After a few (2-3) more hours of polishing with the full-size lap the mirror was fully polished. No holes or marks can be seen in the mirror surface with an upside-down 25mm eyepiece. Final polishing progressed rapidly when we used a weight (4-6 kg) on top of the mirror/tool.
The following task is called figuring, where the surface is taken from a sphere to a praboloid. Following advice from experienced mirror makers we are doing this with a smaller pitch-lap which is about 60% of the diameter of the mirror. We're using W-shaped strokes mostly in the middle of the mirror.
This picture shows the progress over a few 10 min or 20 min figuring sessions, with measurements taken after each session.
The main difference between a sphere and a praboloid is evident. The paraboloid is deeper in the middle, so the error plots above show a 'hill' at the centre which needs to be polished down. The top four measurements are single measurements and show a significant amount of distortion with three lobes at 120 degrees apart. I'm not sure where this originates yet. The final measurement at the bottom is an averaged one where we turned the mirror 90 degrees between each measurement, and shows little or no hills or valleys at 120 degrees apart. We are now at 1/17 wave rms error, which seems OK. The mirror is still too high at the very edge, along an 8mm wide strip in from the edge, which we will try to correct tomorrow.
Out pitch-lap is one that really doesn't work when polishing mirror-on-top. Should have realized that yesterday. The first two 20min sessions today were spent making the shape of the mirror worse, before we switched to tool-on-top for the last 30min + 30min. Suddenly it all goes much better, and we are back to a nice better than 1/10 wave sphere. We still see small dots from a laser-pointer reflection, so it's not time for figuring just yet.
The graph shows the wavefront error in nm, compared to a sphere. The Foucault images on the left are simulated from a zernike fit to the surface measurement.

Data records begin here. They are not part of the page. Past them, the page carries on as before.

Calculated properties

Task: estimate the GGA-PBEsol result for LiO6TiV2 (#8).
Answer: formation energy -2.6 eV per atom

Q: What does r²SCAN give for CuMgO6Zn4 (#156) (remark: doubtful: it includes the strain energy of another functional's geometry)?
A: The formation energy is -1.6 eV per atom.

Task: estimate the GGA-PBEsol result for GeNi3PdSi3 (#6).
Answer: formation energy -0.5 eV per atom

Task: estimate the GGA-PBE result for O6Sn3Zr (#123) (remark: doubtful: it includes the strain energy of another functional's geometry).
Answer: formation energy -1.8 eV per atom

Q: What does PET-OMat-S (machine-learned potential) give for As3CaLi3Mn (#148)?
A: The formation energy is -0.6 eV per atom.

Q: What does GGA-PBE give for As4CaCo4Sr (#12)?
A: The formation energy is -0.5 eV per atom.

Task: estimate the MACE-MPA-0+D3(BJ) (machine-learned potential) result for a two-dimensional crystal of ordered In0.5Ga0.5Se.
Answer: formation energy -0.5 eV per atom

Q: What does WC give for In3N4Y (#221)?
A: The formation energy is -0.5 eV per atom.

Calculated properties

| compound | symmetry | method | net magnetic moment μ [Bohr magnetons per atom] |
|---|---|---|---|
| AlZr2Se6 | P1 | r2SCAN+rVV10 | 0.00 |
Simulation summary

non-crystalline SiBCN with 8 atom % H (represented by Si28B24N54C8H10), one CO2 molecule, most stable site in a single supercell, center 2.78 Å from the nearest unperturbed host atom, shortest guest–host distance d(O–H) = 2.21 Å, static by r2SCAN+rVV10 (remark: the glass is a bond-switching model; for the intact gas, which may also react with the glass) → net AIM charge on the molecule -0.05 e, max. bond length (molecule) 1.171 Å, largest single-atom displacement of the glass network 0.20 Å, glass-network distortion energy ΔE_dist 0.02 eV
We ran HISS on a neutral Pd-site vacancy in tetragonal YPd2Zn4 (P4_2/mnm, tetragonal) (28-atom cell) and found that its density of states N(E) averaged over approximately EF ± 0.4 eV is 0.304 states/eV per atom. When a substitutional Cr impurity in body-centered cubic Au (3.12% Cr) is calculated with DFT-r2SCAN, the density of states N(E) averaged over approximately EF ± 0.4 eV is 0.292 states/eV per atom, the spin polarization near the Fermi level is 6.84 %, the net μ_spin per cell is 4.319 μB and the max. atomic spin moment ms is 3.953 μB. When a (110)-oriented film of HfPtNiIn (about 9 Å thick, with Ga for the outermost In) is calculated with optB88-vdW, the electron work function is 4.40 eV. When In incorporated on the W sublattice in hexagonal TiW2NbSe8 (P-6m2, hexagonal) (25% In) is calculated with r2SCAN+rVV10, the lattice parameter a is 3.420 Å, the lattice parameter c is 26.09 Å, the ⟨d⟩ from the doped site to its 6 NNs is 2.704 Å and the ΔV/V (per-atom volumes) is 2.781 %.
With HSE06, we obtain for ZrTi<sub>2</sub>PdNi<sub>3</sub>P<sub>4</sub> [Pm, no. 6] (remark: doubtful: it includes the strain energy of another functional's geometry) an energy of mixing from Zr3PdNi3P4 and Ti3PdNi3P4 in the Pm structure of 18.77 meV/atom.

Computed values

Compound & Symmetry & System & Functional & Work function φ [eV] \\
\hline
MoWTa$_{6}$(100) & I4/mmm, #139 & slab thickness = 9.1 Å & DFT (PBEsol) & 4.8 \\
DFT results

Compound & Symmetry & Functional & Result \\
\hline
C4O4Pb & C2/m, #12 & r2SCAN+rVV10 & frequency of the lowest Γ-point optical mode -103 cm^-1; highest optical phonon frequency for q → 0 including the nonanalytic term 1796 cm^-1 \\
LaTe2Tl & R-3m, #166 & r2SCAN+rVV10 & frequency of the lowest Γ-point optical mode 45 cm^-1; highest phonon frequency 158 cm^-1 \\
K2NaAlF6 & Fm-3m & r2SCAN+rVV10 & frequency of the lowest Γ-point optical mode 68 cm^-1; highest optical phonon frequency for q → 0 including the nonanalytic term 675 cm^-1 \\
Rb2PtS2 & Immm & r2SCAN+rVV10 & frequency of the lowest Γ-point optical mode 64 cm^-1; highest optical phonon frequency for q → 0 including the nonanalytic term 353 cm^-1 \\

Simulation summary

crystal & space group & system & method & remark & result \\
\hline
Mo1 N4 Nb2 Zr1 & P3m1 & - & optPBE-vdW & doubtful: it includes the strain energy of another functional's geometry & E$_f$ -1.12 eV atom⁻¹ \\
Ni3Cu7 & C2/m & (100) surface, 12.4 Å film & PBEsol & - & vacuum work function 4.48 eV \\
Co11 Ir3 & P$\bar{6}$m2 & point defect Au$_{Co}$ (site 5 of 6), 9.09% Au & HISS & doubtful: the cell isn't fully relaxed & N(E) within ~0.4 eV of E$_F$ 0.302 states/eV per atom; spin polarization ratio near the Fermi energy -19.35 %; total magnetization of the cell 23.27 Bohr magnetons; maximum atom-resolved spin moment 2.466 Bohr magnetons \\
MgTi2Ga2 & P4/mbm & - & r²SCAN & - & volume per atom 16.8 Å³/atom \\
Co2 Fe3 & I4/mmm & neutral point defect Co$_{Fe}$ (next to 8 Co), 25-atom cell & PBEsol+DMFT & - & maximum long-time d-shell magnetic moment in the paramagnetic phase 2.379 Bohr magnetons; largest equal-time local magnetic moment of any d shell 2.661 Bohr magnetons \\
L12 FePt3 & Pm-3m & Sc substituting for Pt, 16.7% Sc & r²SCAN & not the ground state & lattice parameter along the a axis 3.917 Å; mean distance between the dopant and its 12 nearest neighbours 2.770 Å; relative change in volume per atom 2.057 % \\
Hf3RuCu2 & P4/mmm & neutral Ru-on-Cu antisite, 24-atom cell, from the pure elements & PET-OMAD-S (machine-learned potential) & - & energy of formation -1.20 eV \\
Hf2Sn2S5Se3 & Pm & neutral Sn-on-S antisite (site 2 of 5), 24-atom cell & r²SCAN+D3(BJ) & doubtful: the cells may differ in a second way, such as a distortion that only some of them made, so their differences needn't come from the stated change & mean outward displacement of first-shell atoms from the defect site 0.051 Å; largest displacement of a host atom 1.214 Å \\
As2 O6 Pd1 & P$\bar{3}$1m & (11$\bar{2}$0) slab, 7.4 Å film & r²SCAN & - & ionization potential 6.79 eV \\
Ge1 S2 Se2 Sn1 & P2$_1$/m & freestanding sheet, 2 layers & HISS & - & calculated minimum direct band gap 1.375 eV; hole eff. mass (directional harmonic avg.) 0.678 m₀ \\
Ir2 Ni8 Zn1 & C2/m & (001) slab, 10.9 Å film & r²SCAN & - & vacuum work function 4.68 eV \\
Co1 Sc5 & C2/m & (110) slab, 12.4 Å film & vdW-DF2 & - & N(E) within ~0.2 eV of E$_F$ 1.517 states/eV per atom \\
NaCl-type NdN & - & (110) slab, 3.5 Å film & r²SCAN & - & CBM depth below vacuum 1.45 eV \\
Ni4 Pd2 Pt1 & R3m & - & r²SCAN & - & N(E) within ~0.4 eV of E$_F$ 0.860 states/eV per atom; spin polarization ratio near the Fermi energy -62.79 %; maximum atom-resolved spin moment 0.990 Bohr magnetons \\
Co1 O3 Te1 & Pnma & - & r²SCAN & not the ground state & volume per atom 12.0 Å³/atom \\
Rh1 Zn4 Zr5 & P4/mmm & (110) slab, 9.4 Å film & HSE06 & - & vacuum work function 4.10 eV \\
Mg1 O3 Ti1 & P$\bar{1}$ & (100) slab, 15.1 Å film & HSE06 & - & CBM depth below vacuum 1.29 eV \\
Ni4 Zn1 & - & slab cut parallel to the (110) plane, about 12 Å thick ({210} on the underlying cubic axes) & r²SCAN & - & magnetic moment 0.43 Bohr magnetons per atom \\
Mg2 Sb3 Sr2 & P$\bar{1}$ & - & r²SCAN & - & lattice parameter along the a axis 4.735 Å; b-axis lattice constant 9.061 Å; c 10.97 Å \\
Ra2ScSbO6 & Fm-3m & - & DD-RSH-CAM & - & calculated largest energy gap near the Fermi level 6.537 eV; calculated HOMO-LUMO energy gap ΔE$_{HL}$ 6.537 eV \\
S10 Sn4 Zr1 & C2/m & freestanding sheet, 1 layer & r²SCAN+D3(BJ)-ATM & - & CBM depth below vacuum 5.67 eV \\
InSn5O3F3Br3 & P1 & far pair & LDA & doubtful: it includes the strain energy of another functional's geometry & pair interaction energy E$_{int}$ (negative values indicate attraction) -0.383 eV \\
BaV2F6 & P-31m & (11-20) surface, 11.0 Å film & HSE06 & not the ground state & ionization potential 4.45 eV \\
rutile GeO$_2$ & - & point defect Be$_{Ge}$, 1 in 8 & LDA & doubtful: the moment doesn't fit the electron count, so bands are partly filled on this k-mesh & total magnetization of the cell 0.783 Bohr magnetons; maximum atom-resolved spin moment 0.066 Bohr magnetons \\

Simulation summary

Ba2ZnSi2O7 [C2/c], Cl substituting for O (site 4 of 4), 1 in 14 by AM05 (remark: doubtful: it includes the strain energy of another functional's geometry) -> substitution energy E<sub>sub</sub> 5.21 eV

Calculated properties

compound; symmetry; system; functional; remark; surface energy γ [J m⁻²]
InPd₄Y₅; P4/mmm; (110) face, slab thickness = 4.9 Å; DFT (PBEsol); -; 1.1
SnZnTi₂; I4/mmm; (100) face, slab thickness = 4.0 Å; r²SCAN+D3(BJ); -; 1.8
CoAgCu5; R3m; (11-20) surface, 3.9 Å film; EAM (force field); -; 1.6
YbBr₂ (ytterbium(II) bromide); Pbcn; (001) face, slab thickness = 10.8 Å; TM; doubtful: it includes the strain energy of another functional's geometry; 0.4
CoFe₃Ta₂; P6₃/mmc; (10-10) face, slab thickness = 8.1 Å; hybrid DFT (HSE06); doubtful: it includes the strain energy of another functional's geometry; 2.5
AuHfN; Pmmn; (010) face, slab thickness = 10.1 Å; hybrid DFT (HSE06); doubtful: it includes the strain energy of another functional's geometry; 1.5
In₄Rh₂IrBa; R-3m; (10-10) face, slab thickness = 5.2 Å; DFT (LDA); doubtful: it includes the strain energy of another functional's geometry; 1.2
AlWO₄; P2₁/c; (010) face, slab thickness = 4.5 Å; PET-MAD-S 1.6 (machine-learned potential); -; 1.1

Something must have been wrong with the pitch-lap on Friday, since we began today with a strange bump in the middle of the mirror. The picture shows how the shape of the mirror (actually the wavefront, compared to a sphere) changed through today's polishing session. Slowly getting back to a good spherical shape. Hopefully the mirror will be polished out soon and we can start figuring it into a paraboloid.